Exercise prompt
These entries are to be set down again exactly.

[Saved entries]
1. AlCsF4H4O2 [#15], neutral F vacancy (site 1 of 2), 24-atom cell: AM05 net spin moment of the cell 1 μB, largest spin moment on one atom 0.070 μB
2. HgS4Te4Zn7 [#156], As at the Te position (site 4 of 4), 1 in 12: B3LYP (remark: doubtful) net spin moment of the cell 0.000 μB, largest spin moment on one atom 0.125 μB
3. AZTS [#121], Nb at the Sn position, 1 in 4: SOGGA (remark: doubtful: the moment doesn't fit the electron count, so bands are partly filled on this k-mesh) net spin moment of the cell 0.777 μB, largest spin moment on one atom 0.510 μB
4. Al2Ga4N3P3 [#3], neutral Al vacancy (site 2 of 2), 24-atom cell: LDA (remark: doubtful) net spin moment of the cell 0.000 μB, largest spin moment on one atom 0.000 μB
5. bridgmanite (MgSiO3) [Pnma], Bi substituting for Mg, 1 in 8: PBEsol net spin moment of the cell 0.926 μB, largest spin moment on one atom 0.191 μB
6. chalcopyrite AgGaSe2 [I-42d], Ru substituting for Ga, 1 in 10: LDA (remark: doubtful) net spin moment of the cell 0.278 μB, largest spin moment on one atom 0.135 μB
7. Cd2S2Te3Zn3 [#8], In at the Cd position (next to 4 Te), 1 in 6: LDA (remark: doubtful) net spin moment of the cell 0.331 μB, largest spin moment on one atom 0.046 μB
8. ZnPbF6 (zinc lead fluoride) [#148], Au at the Zn position, 1 in 4: LDA net spin moment of the cell 1.068 μB, largest spin moment on one atom 0.628 μB
9. LiZnCl3 (lithium zinc chloride), neutral Cl vacancy (4-fold site) in a sheet, 40-atom cell: r²SCAN net spin moment of the cell 1 μB, largest spin moment on one atom 0.227 μB
10. BaPb2I6 (barium lead iodide) [#166], neutral Ba vacancy, 36-atom cell: r2SCAN+D3(BJ) net spin moment of the cell 1.985 μB, largest spin moment on one atom 0.179 μB
11. Ca2Ru3O8 (calcium ruthenium oxide) [#1], vanadium at the Ru position (site 2 of 3), 1 in 6: TASK net spin moment of the cell 5 μB, largest spin moment on one atom 1.664 μB
12. TiO2-II [Pbcn], Co substituting for Ti, 6.25% Co: r2SCAN+rVV10 (remark: doubtful: the run may have ended in a false, metastable or unconverged electronic or spin state) net spin moment of the cell 5 μB, largest spin moment on one atom 3.152 μB
13. manganese mononitride [#139], P at the N position, 1 in 16: HSE06 (remark: doubtful) net spin moment of the cell 0.549 μB
14. Na4RuH6 (sodium ruthenium hydride) [#167], Rh at the Ru position, 1 in 4: HSE06 (remark: doubtful) net spin moment of the cell 0.499 μB, largest spin moment on one atom 0.157 μB
15. K2Te5 (potassium telluride) [#12], Sb at the Te position (4-fold site), 1 in 20: PBEsol (remark: doubtful) net spin moment of the cell 0.467 μB, largest spin moment on one atom 0.040 μB
16. GeLi2MgS4 [#82], Sb at the Ge position, 1 in 5: r2SCAN+D3(BJ)-ATM net spin moment of the cell 1 μB, largest spin moment on one atom 0.151 μB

Calculated properties

Q: What does r2SCAN give for LaLi (Pm-3m)?
A: The density of states within about 0.2 eV of the Fermi level is 1.506 states/eV per atom and the mean Fermi velocity is 3.532 10⁵ m/s.

Q: What does optB88-vdW give for CaPb₅SnGeO₂ (Amm2)?
A: The volume is 25.3 Å³ per atom.

Task: estimate the PBE result for ordered TiSe₀.₅S₀.₅ (Imm2) (+0.75% (100) biaxial strain).
Answer: volume 16.2 Å³ per atom

Task: estimate the PET-MAD-S 1.6 (machine-learned potential) result for ε-AuSn₂ (-1.5% (001) biaxial strain).
Answer: volume 25.1 Å³ per atom
Experimentally, unstrained AuSn2 (Pbca) has a volume of 23.88 Å³/atom (diffraction).

Task: estimate the r²SCAN+rVV10 result for AgCuSn (P3m1) (lattice parameters set to AgCuAl values).
Answer: calculated band gap 0.00 eV

Task: estimate the r2SCAN result for Ta₃V₃GaGe (R3) (+1.5% (10-10) biaxial strain).
Answer: calculated band gap 0.00 eV

Q: What does MACE-MPA-0 (machine-learned potential) give for MgCd2S2Se (P3m1)?
A: The elastic constant C44 is 13.31 GPa, the Poisson's ratio (Hill average) is 0.359, the longitudinal speed of sound in a polycrystal is 4.096 km/s, the transverse speed of sound in a polycrystal is 1.919 km/s and the elastic Debye temperature is 215.5 K.

Task: estimate the SevenNet-0 (machine-learned potential) result for Sc₂GaAlO₆ (P-6m2) (-2.4% (11-20) biaxial strain).
Answer: volume 10.7 Å³ per atom

Q: What does PBEsol give for InGaAl2O6 (R3) (+1.5% uniaxial strain along [11-20])?
A: The volume is 9.8 Å³ per atom.

Q: What does SevenNet-l3i5 (machine-learned potential) give for CoNiAu₂Sn₄ (C2/m) (ε_biax = -4.5% in the (001) plane, all other strains zero)?
A: The energy relative to the unstrained cell is 58.02 meV/atom and the mean in-plane stress, positive in tension is -11.54 GPa.

Q: What does PBEsol give for cubic hafnium oxide?
A: The Poisson's ratio (Hill average) is 0.307, the longitudinal speed of sound in a polycrystal is 6.261 km/s, the transverse speed of sound in a polycrystal is 3.304 km/s and the elastic Debye temperature is 501.6 K.
Measurements on HfO2 (P21/c) find a Debye temperature of 484 K (polycrystal, from elastic constants, from sonic-resonance elastic moduli). Measurements on HfO2 (phase not stated) find a Poisson's ratio of 0.25 (bulk value).

Q: What does PBEsol give for ScY₂Al₃N₆ (P3m1)?
A: The hole mass (harmonic mean over directions) is 3.142 m_e.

Expected answer
1. AlCsF4H4O2 [#15], neutral F vacancy (site 1 of 2), 24-atom cell: AM05 net spin moment of the cell 1 μB, largest spin moment on one atom 0.070 μB
2. HgS4Te4Zn7 [#156], As at the Te position (site 4 of 4), 1 in 12: B3LYP (remark: doubtful) net spin moment of the cell 0.000 μB, largest spin moment on one atom 0.125 μB
3. AZTS [#121], Nb at the Sn position, 1 in 4: SOGGA (remark: doubtful: the moment doesn't fit the electron count, so bands are partly filled on this k-mesh) net spin moment of the cell 0.777 μB, largest spin moment on one atom 0.510 μB
4. Al2Ga4N3P3 [#3], neutral Al vacancy (site 2 of 2), 24-atom cell: LDA (remark: doubtful) net spin moment of the cell 0.000 μB, largest spin moment on one atom 0.000 μB
5. bridgmanite (MgSiO3) [Pnma], Bi substituting for Mg, 1 in 8: PBEsol net spin moment of the cell 0.926 μB, largest spin moment on one atom 0.191 μB
6. chalcopyrite AgGaSe2 [I-42d], Ru substituting for Ga, 1 in 10: LDA (remark: doubtful) net spin moment of the cell 0.278 μB, largest spin moment on one atom 0.135 μB
7. Cd2S2Te3Zn3 [#8], In at the Cd position (next to 4 Te), 1 in 6: LDA (remark: doubtful) net spin moment of the cell 0.331 μB, largest spin moment on one atom 0.046 μB
8. ZnPbF6 (zinc lead fluoride) [#148], Au at the Zn position, 1 in 4: LDA net spin moment of the cell 1.068 μB, largest spin moment on one atom 0.628 μB
9. LiZnCl3 (lithium zinc chloride), neutral Cl vacancy (4-fold site) in a sheet, 40-atom cell: r²SCAN net spin moment of the cell 1 μB, largest spin moment on one atom 0.227 μB
10. BaPb2I6 (barium lead iodide) [#166], neutral Ba vacancy, 36-atom cell: r2SCAN+D3(BJ) net spin moment of the cell 1.985 μB, largest spin moment on one atom 0.179 μB
11. Ca2Ru3O8 (calcium ruthenium oxide) [#1], vanadium at the Ru position (site 2 of 3), 1 in 6: TASK net spin moment of the cell 5 μB, largest spin moment on one atom 1.664 μB
12. TiO2-II [Pbcn], Co substituting for Ti, 6.25% Co: r2SCAN+rVV10 (remark: doubtful: the run may have ended in a false, metastable or unconverged electronic or spin state) net spin moment of the cell 5 μB, largest spin moment on one atom 3.152 μB
13. manganese mononitride [#139], P at the N position, 1 in 16: HSE06 (remark: doubtful) net spin moment of the cell 0.549 μB
14. Na4RuH6 (sodium ruthenium hydride) [#167], Rh at the Ru position, 1 in 4: HSE06 (remark: doubtful) net spin moment of the cell 0.499 μB, largest spin moment on one atom 0.157 μB
15. K2Te5 (potassium telluride) [#12], Sb at the Te position (4-fold site), 1 in 20: PBEsol (remark: doubtful) net spin moment of the cell 0.467 μB, largest spin moment on one atom 0.040 μB
16. GeLi2MgS4 [#82], Sb at the Ge position, 1 in 5: r2SCAN+D3(BJ)-ATM net spin moment of the cell 1 μB, largest spin moment on one atom 0.151 μB

Calculated properties

Q: What does r2SCAN give for LaLi (Pm-3m)?
A: The density of states within about 0.2 eV of the Fermi level is 1.506 states/eV per atom and the mean Fermi velocity is 3.532 10⁵ m/s.

Q: What does optB88-vdW give for CaPb₅SnGeO₂ (Amm2)?
A: The volume is 25.3 Å³ per atom.

Task: estimate the PBE result for ordered TiSe₀.₅S₀.₅ (Imm2) (+0.75% (100) biaxial strain).
Answer: volume 16.2 Å³ per atom

Task: estimate the PET-MAD-S 1.6 (machine-learned potential) result for ε-AuSn₂ (-1.5% (001) biaxial strain).
Answer: volume 25.1 Å³ per atom
Experimentally, unstrained AuSn2 (Pbca) has a volume of 23.88 Å³/atom (diffraction).

Task: estimate the r²SCAN+rVV10 result for AgCuSn (P3m1) (lattice parameters set to AgCuAl values).
Answer: calculated band gap 0.00 eV

Task: estimate the r2SCAN result for Ta₃V₃GaGe (R3) (+1.5% (10-10) biaxial strain).
Answer: calculated band gap 0.00 eV

Q: What does MACE-MPA-0 (machine-learned potential) give for MgCd2S2Se (P3m1)?
A: The elastic constant C44 is 13.31 GPa, the Poisson's ratio (Hill average) is 0.359, the longitudinal speed of sound in a polycrystal is 4.096 km/s, the transverse speed of sound in a polycrystal is 1.919 km/s and the elastic Debye temperature is 215.5 K.

Task: estimate the SevenNet-0 (machine-learned potential) result for Sc₂GaAlO₆ (P-6m2) (-2.4% (11-20) biaxial strain).
Answer: volume 10.7 Å³ per atom

Q: What does PBEsol give for InGaAl2O6 (R3) (+1.5% uniaxial strain along [11-20])?
A: The volume is 9.8 Å³ per atom.

Q: What does SevenNet-l3i5 (machine-learned potential) give for CoNiAu₂Sn₄ (C2/m) (ε_biax = -4.5% in the (001) plane, all other strains zero)?
A: The energy relative to the unstrained cell is 58.02 meV/atom and the mean in-plane stress, positive in tension is -11.54 GPa.

Q: What does PBEsol give for cubic hafnium oxide?
A: The Poisson's ratio (Hill average) is 0.307, the longitudinal speed of sound in a polycrystal is 6.261 km/s, the transverse speed of sound in a polycrystal is 3.304 km/s and the elastic Debye temperature is 501.6 K.
Measurements on HfO2 (P21/c) find a Debye temperature of 484 K (polycrystal, from elastic constants, from sonic-resonance elastic moduli). Measurements on HfO2 (phase not stated) find a Poisson's ratio of 0.25 (bulk value).

Q: What does PBEsol give for ScY₂Al₃N₆ (P3m1)?
A: The hole mass (harmonic mean over directions) is 3.142 m_e.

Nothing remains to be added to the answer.